From Search to GenAI Queries: Global Trends in Physics Information-Seeking Across Topics and Regions
Yossi Ben-Zion, Omer Michaeli, Noah D. Finkelstein
TL;DR
This paper documents a global shift in physics information-seeking from traditional search to generative AI-enabled access by analyzing longitudinal RSV data from Google Trends and corroborating with Wikipedia page views across multiple languages. Using topic-entity and Science-category filters, it defines robust cross-regional RSV metrics and compares three academic years to capture pre- and post-GenAI dynamics. The findings show substantial, domain- and region-dependent declines in search activity—Mechanics more so than Electromagnetism—with pronounced non-English-language declines and preserved seasonal structure, suggesting a redistribution of information access toward GenAI tools. The work discusses implications for teaching, advocating task designs that foster critical evaluation and interpretation of generated explanations, while highlighting limitations and the need for further context-specific research.
Abstract
The emergence of generative artificial intelligence (GenAI) marks a potential inflection point in the way academic information is accessed, raising fundamental questions about the evolving role of search in student learning.

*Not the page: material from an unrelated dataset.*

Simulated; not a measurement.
{"material": "I4₁/amd Sn(100) on Fm-3m CeO₂(111)", "family": "metals on semiconductors and insulators", "design": {"substrate": "CeO2", "film": "Sn", "fit": 1}, "method": "One abrupt interface between two stoichiometric slabs in vacuum, at 0 K, with the film strained to the substrate. Indices are on the axes of each space group's standard setting. Each crystal was relaxed beforehand in r²SCAN+rVV10 in VASP. The learned potential PET-MAD ranked its faces and endings, and with D3 chose the arrangement, and but for magnetic metals and some other magnets set the film's thinning and inner displacements and each slab's far face, which DFT holds as they are. r²SCAN+rVV10 in our DFT code (PAW, 480 eV, dipole correction) relaxed up to 6 Å on each side of the interface, and the same atoms of each slab alone, for up to three pairs of endings. The values are those of the pair with the highest work of separation less the cost of its two cuts, which is the potential's less what the bare slabs gain in DFT. Band edges are those of the unstrained bulk crystals in HSE06, plus any spin–orbit shift from r²SCAN in VASP, lined up by the atoms' potentials in each slab's middle, and followed to the interface along any field there.", "check_against_measurements": {"summary": "The barriers were compared with published measurements on 249 pairs, whatever face was measured and with a pair's two barriers related by its measured gap, and were 0.45 eV off for electrons and 0.53 for holes (root mean square), with the largest misses on wide gaps. Their differences between two substrates under one metal beat predicting none, though for electrons only narrowly without the gaps of over 5 eV, but those between two metals on one substrate didn't: they were 0.44 eV off against 0.38, though 70% of those measured at 0.2 eV or more had the right sign. The works were compared with those of 62 pairs, mostly from liquid drops on ceramics or glass and then raised by 28% (the median by which the solid metals' calculated surface energies exceed their liquids' measured surface tensions), and were 0.76 J/m² too high on average, most of all on nitrides, SiC and diamond, and their differences were worse than predicting none (1.04 against 0.54 J/m²). The dipole is unchecked. Where two metals' barriers were calculated to differ by 0.65 eV or more, the measured difference was typically a third of that, so a ranking of metals is the calculation's, and may not hold in real contacts. The 25 electron barriers that were calculated at 0.6 eV or less, with 1.5 eV or more for holes, were 0.5 eV too low on average. About a fifth of the library was added after this comparison: most of its magnets, ordered alloys and semimetals, every crystal of over 24 atoms, and those with Pr, Nd or a noble gas. Eleven electron barriers with those metals, seven of them Cr's, were then 0.77 eV off, or 0.43 without Cr on BN, which was 2.2 eV too low. Three more were stopped unfinished.", "properties": {"electron barrier": {"bar": "missed, with an error in a change of substrate of 0.63 eV, against a bar of 0.40 and 1.31 for predicting no change", "least_change_taken_as_resolved": "0.65 eV"}, "hole barrier": {"bar": "missed, with an error in a change of substrate of 0.80 eV, against a bar of 0.40 and 1.71 for predicting no change", "least_change_taken_as_resolved": "0.8 eV"}}, "failed": {"a barrier's change between two metals on one substrate": "an error of 0.44 eV, against a bar of 0.40 and 0.38 for predicting no change", "work of separation": "an error in a change of 1.04 J/m², against a bar of 0.45 and 0.54 for predicting no change"}}, "known_limit": "Against measurements of liquid metals on crystals with a gap, this method's works of separation did worse than predicting no change. They are those of ideal, clean faces, and can be many times the measured ones, above all on diamond, SiC and nitrides.", "warnings": ["Nothing tests how far the two crystals would react in time, or whether this interface could be grown. Other faces, endings or oxygen contents can give very different values."], "caution": "Some of these results are doubtful; see the notes after them.", "substrate": {"formula": "CeO2", "space_group": "Fm-3m", "lattice_lengths_A": [5.422, 5.422, 5.422], "face": "(111)", "cells_in_the_ending": 1, "outer_planes_before_relaxing": "O, Ce at 0.8 Å, O at 1.6 Å", "on_the_relaxed_bare_face": "each element's outermost atom lies at a depth of 0.0 Å for O and 0.8 Å for Ce", "hse06_gap_eV": 3.48, "r2scan_rvv10_gap_without_spin_orbit_coupling_eV": 2.23, "spin_orbit_coupling_included": true, "bare_ionisation_energy_eV": 7.22, "bare_electron_affinity_eV": 3.74}, "film": {"formula": "Sn", "space_group": "I4_1/amd", "lattice_lengths_A": [5.836, 5.836, 3.185], "face": "(100)", "cells_in_the_ending": 1, "outer_planes_before_relaxing": "Sn₂, Sn₂ at 2.9 Å", "note": "The lattice lengths are the unstrained crystal's, and the bare levels the strained film's.", "bare_work_function_eV": 4.25}, "fit": "2 cells of Sn(100) on 3 of CeO₂(111), with [01-1] along [1-21], in 38.2 Å² and 70 atoms; the film is strained by +4.2% and −1.5% in the plane and −0.8% along its normal", "values": {"electron_barrier_eV": 0.75, "hole_barrier_eV": 2.72, "work_of_separation_J_per_m2": 0.82, "shortest_distance_across_A": 2.15, "interface_dipole_eV": -0.24}, "standard_errors": {"electron_barrier_eV": 0.2, "hole_barrier_eV": 0.2, "interface_dipole_eV": 0.2}, "definitions": {"electron_barrier_eV": "The substrate's conduction edge less the Fermi level.", "hole_barrier_eV": "The Fermi level less the substrate's valence edge.", "work_of_separation_J_per_m2": "The energy to part the interface into two relaxed slabs, with the film still strained.", "shortest_distance_across_A": "The shortest distance between an atom of the substrate and one of the film.", "interface_dipole_eV": "How far joining raises the film's levels against the substrate's, from where a common vacuum level puts them.", "standard_errors": "Rough allowances for tied endings, a field in a slab, charge in r²SCAN's bands or a semimetal's gap on the k-mesh. They aren't statistical, and leave out the method's own error."}, "search": ["the learned potential PET-MAD, with D3's dispersion, relaxed 32 placings, and has a work of separation of 1.11 J/m² for this one", "CeO₂ ends, before relaxing and in one cell of its face, in O, Ce at 0.8 Å, O at 1.6 Å", "Sn ends, before relaxing and in one cell of its face, in Sn₂, Sn₂ at 2.9 Å"], "other_endings": [], "bonding": "shortest distance across 2.15 Å (Sn–O, the film's atom first); contacts within 1.17 times their covalent radii and 0.7 Å of both atoms' shortest: Sn–O 7.9 per nm² at 2.15–2.18 Å, Sn–Ce 2.6 per nm² at 3.93 Å", "structure": {"cell_A": [[0.0, 6.641, 0.0], [-5.751, -3.32, 0.0], [0.0, 0.0, 43.2]], "symbols": "O Ce O O Ce O O Ce O O Ce O O Ce O O Ce O O Ce O O Ce O O Ce O O Ce O O Ce O O Ce O O Ce O O Ce O O Ce O O Ce O O Ce O O Ce O Sn Sn Sn Sn Sn Sn Sn Sn Sn Sn Sn Sn Sn Sn Sn Sn", "substrate_atoms": 54, "positions_from_the_learned_potential_A": [[-3.83, 0.0, 7.33], [-1.92, 1.11, 8.09], [-3.83, 2.21, 8.89], [-1.92, 1.11, 10.41], [-3.84, 2.22, 11.2], [-3.83, -0.0, 11.98], [-3.83, 2.21, 13.54], [-3.83, 0.0, 14.32], [-1.92, 1.11, 15.1], [-3.83, 0.0, 16.67], [-1.92, 1.11, 17.45], [-3.83, 2.21, 18.24], [-1.92, 1.11, 19.83], [-3.83, 2.22, 20.55], [-3.83, -0.0, 21.43], [-3.82, 2.22, 22.99], [-3.83, -0.0, 23.66], [-1.91, 1.06, 24.68], [-5.75, 3.32, 7.33], [-3.83, 4.43, 8.09], [-5.75, -1.11, 8.89], [-3.83, -2.21, 10.41], [-0.0, 2.22, 11.2], [-5.75, 3.32, 11.98], [0.0, 2.21, 13.54], [-0.0, 0.0, 14.32], [-3.83, 4.43, 15.1], [-0.0, 0.0, 16.67], [-3.83, -2.21, 17.45], [0.0, 2.21, 18.24], [-3.83, 4.43, 19.83], [-0.01, 2.22, 20.55], [-5.75, 3.32, 21.43], [-0.02, 2.22, 22.98], [-0.0, 0.01, 23.66], [-3.87, -2.19, 24.68], [-1.91, 3.32, 7.33], [-5.75, 1.11, 8.09], [-1.92, 5.54, 8.89], [-5.75, 1.11, 10.41], [-1.92, -1.1, 11.2], [-1.92, 3.32, 11.98], [-1.92, 5.53, 13.54], [-1.92, 3.32, 14.32], [-5.75, 1.11, 15.1], [-1.92, 3.32, 16.67], [0.0, 4.43, 17.45], [-1.92, 5.53, 18.24], [-5.75, 1.11, 19.83], [-1.92, 5.52, 20.55], [-1.92, 3.32, 21.44], [-1.92, 5.52, 22.98], [-1.92, 3.32, 23.71], [-5.74, 1.11, 24.67], [-4.47, -1.48, 35.87], [-4.07, 2.07, 35.87], [-4.55, 1.79, 32.95], [-3.98, -1.2, 32.95], [-4.5, -1.53, 30.05], [-4.02, 2.08, 30.01], [-5.38, 1.32, 26.76], [-4.37, -1.83, 26.75], [-1.59, 0.18, 35.87], [-1.19, 3.73, 35.87], [-1.67, 3.45, 32.95], [-1.1, 0.46, 32.95], [-1.64, 0.17, 30.05], [-0.88, 3.91, 30.16], [-2.14, 3.19, 27.68], [-1.85, 0.45, 26.75]], "relaxed_positions_A": [[-3.83, 0.0, 7.33], [-1.92, 1.11, 8.09], [-3.83, 2.21, 8.89], [-1.92, 1.11, 10.41], [-3.84, 2.22, 11.2], [-3.83, -0.0, 11.98], [-3.83, 2.21, 13.54], [-3.83, 0.0, 14.32], [-1.92, 1.11, 15.1], [-3.83, 0.0, 16.67], [-1.92, 1.11, 17.45], [-3.83, 2.21, 18.24], [-1.91, 1.11, 19.82], [-3.82, 2.22, 20.57], [-3.83, 0.0, 21.42], [-3.81, 2.22, 23.0], [-3.82, -0.0, 23.66], [-1.9, 1.07, 24.68], [-5.75, 3.32, 7.33], [-3.83, 4.43, 8.09], [-5.75, -1.11, 8.89], [-3.83, -2.21, 10.41], [-0.0, 2.22, 11.2], [-5.75, 3.32, 11.98], [0.0, 2.21, 13.54], [0.0, 0.0, 14.32], [-3.83, 4.43, 15.1], [0.0, 0.0, 16.67], [-3.83, -2.21, 17.45], [0.0, 2.21, 18.24], [-3.83, 4.43, 19.82], [-0.0, 2.22, 20.57], [-5.74, 3.32, 21.42], [-0.01, 2.22, 22.99], [0.01, 0.0, 23.66], [-3.85, -2.19, 24.67], [-1.91, 3.32, 7.33], [-5.75, 1.11, 8.09], [-1.92, 5.54, 8.89], [-5.75, 1.11, 10.41], [-1.92, -1.1, 11.2], [-1.92, 3.32, 11.98], [-1.92, 5.53, 13.54], [-1.92, 3.32, 14.32], [-5.75, 1.11, 15.1], [-1.92, 3.32, 16.67], [0.0, 4.43, 17.45], [-1.92, 5.53, 18.24], [-5.75, 1.11, 19.82], [-1.91, 5.53, 20.57], [-1.91, 3.32, 21.43], [-1.91, 5.52, 22.99], [-1.91, 3.32, 23.72], [-5.73, 1.12, 24.65], [-4.58, -1.5, 35.9], [-4.18, 2.05, 35.9], [-4.66, 1.77, 32.99], [-4.09, -1.22, 32.99], [-4.55, -1.55, 30.06], [-4.09, 2.12, 30.01], [-5.38, 1.34, 26.76], [-4.36, -1.78, 26.75], [-1.71, 0.16, 35.9], [-1.31, 3.71, 35.9], [-1.79, 3.43, 32.99], [-1.21, 0.44, 32.99], [-1.82, 0.12, 30.08], [-0.91, 3.89, 30.17], [-2.12, 3.19, 27.64], [-1.78, 0.43, 26.77]], "largest_force_eV_per_A": 0.043}, "notes_on_the_results": {"warnings": ["The Fermi level has reached r²SCAN's own conduction band, whose carriers hold it back, so the barriers are less sure. The edges are read just behind the relaxed atoms."]}, "run_times": ["structure search with the learned potential PET-MAD and D3 (70 atoms): 93 s on 16 vCPUs (Intel Xeon).", "r²SCAN+rVV10 potentials and edges of a bulk crystal in our DFT code (3 atoms): 14 s on 16 vCPUs (AMD EPYC).", "HSE06 band edges of a bulk crystal in our DFT code (3 atoms): 74 s on 16 vCPUs (AMD EPYC).", "r²SCAN+rVV10 relaxation of a slab in our DFT code, 2 runs (54 to 70 atoms): 330 to 3,016 s each on 16 vCPUs (AMD EPYC, Intel Xeon).", "r²SCAN+rVV10 single point of a slab in our DFT code, 2 runs (54 to 70 atoms): 281 to 2,369 s each on 16 vCPUs (AMD EPYC, Intel Xeon).", "r²SCAN+rVV10 relaxation of a slab in our DFT code (16 atoms): 38 s on 16 vCPUs (Intel Xeon).", "r²SCAN+rVV10 single point of a slab in our DFT code (16 atoms): 28 s on 16 vCPUs (Intel Xeon)."]}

This study examines this shift by analyzing longitudinal trends in physics-related search and page-view activity, using declines in traditional search behavior as a quantitative proxy for changes in independent information-seeking practices. We analyze Google Trends data for core concepts in Classical Mechanics and Electromagnetism across three academic years (2022-2025) in more than 20 countries, and complement this analysis with Wikipedia page-view data across seven major languages to establish platform independence. The results reveal a substantial, systematic, and persistent global decline in search and page-view activity across most examined physics topics. The magnitude of this decline is domain-dependent, with Mechanics-related content exhibiting sharper and more consistent reductions than Electromagnetism-related content. Pronounced geographic and linguistic heterogeneity is observed: while English-speaking regions show relative stability or only moderate declines, non-English-speaking regions exhibit substantially larger reductions in traditional, search-based information-seeking activity. Despite the overall decrease in volume, the seasonal structure characteristic of academic activity remains robust. Taken together, these findings indicate a redistribution of physics-related information-seeking behavior in academic contexts where generative tools are increasingly available.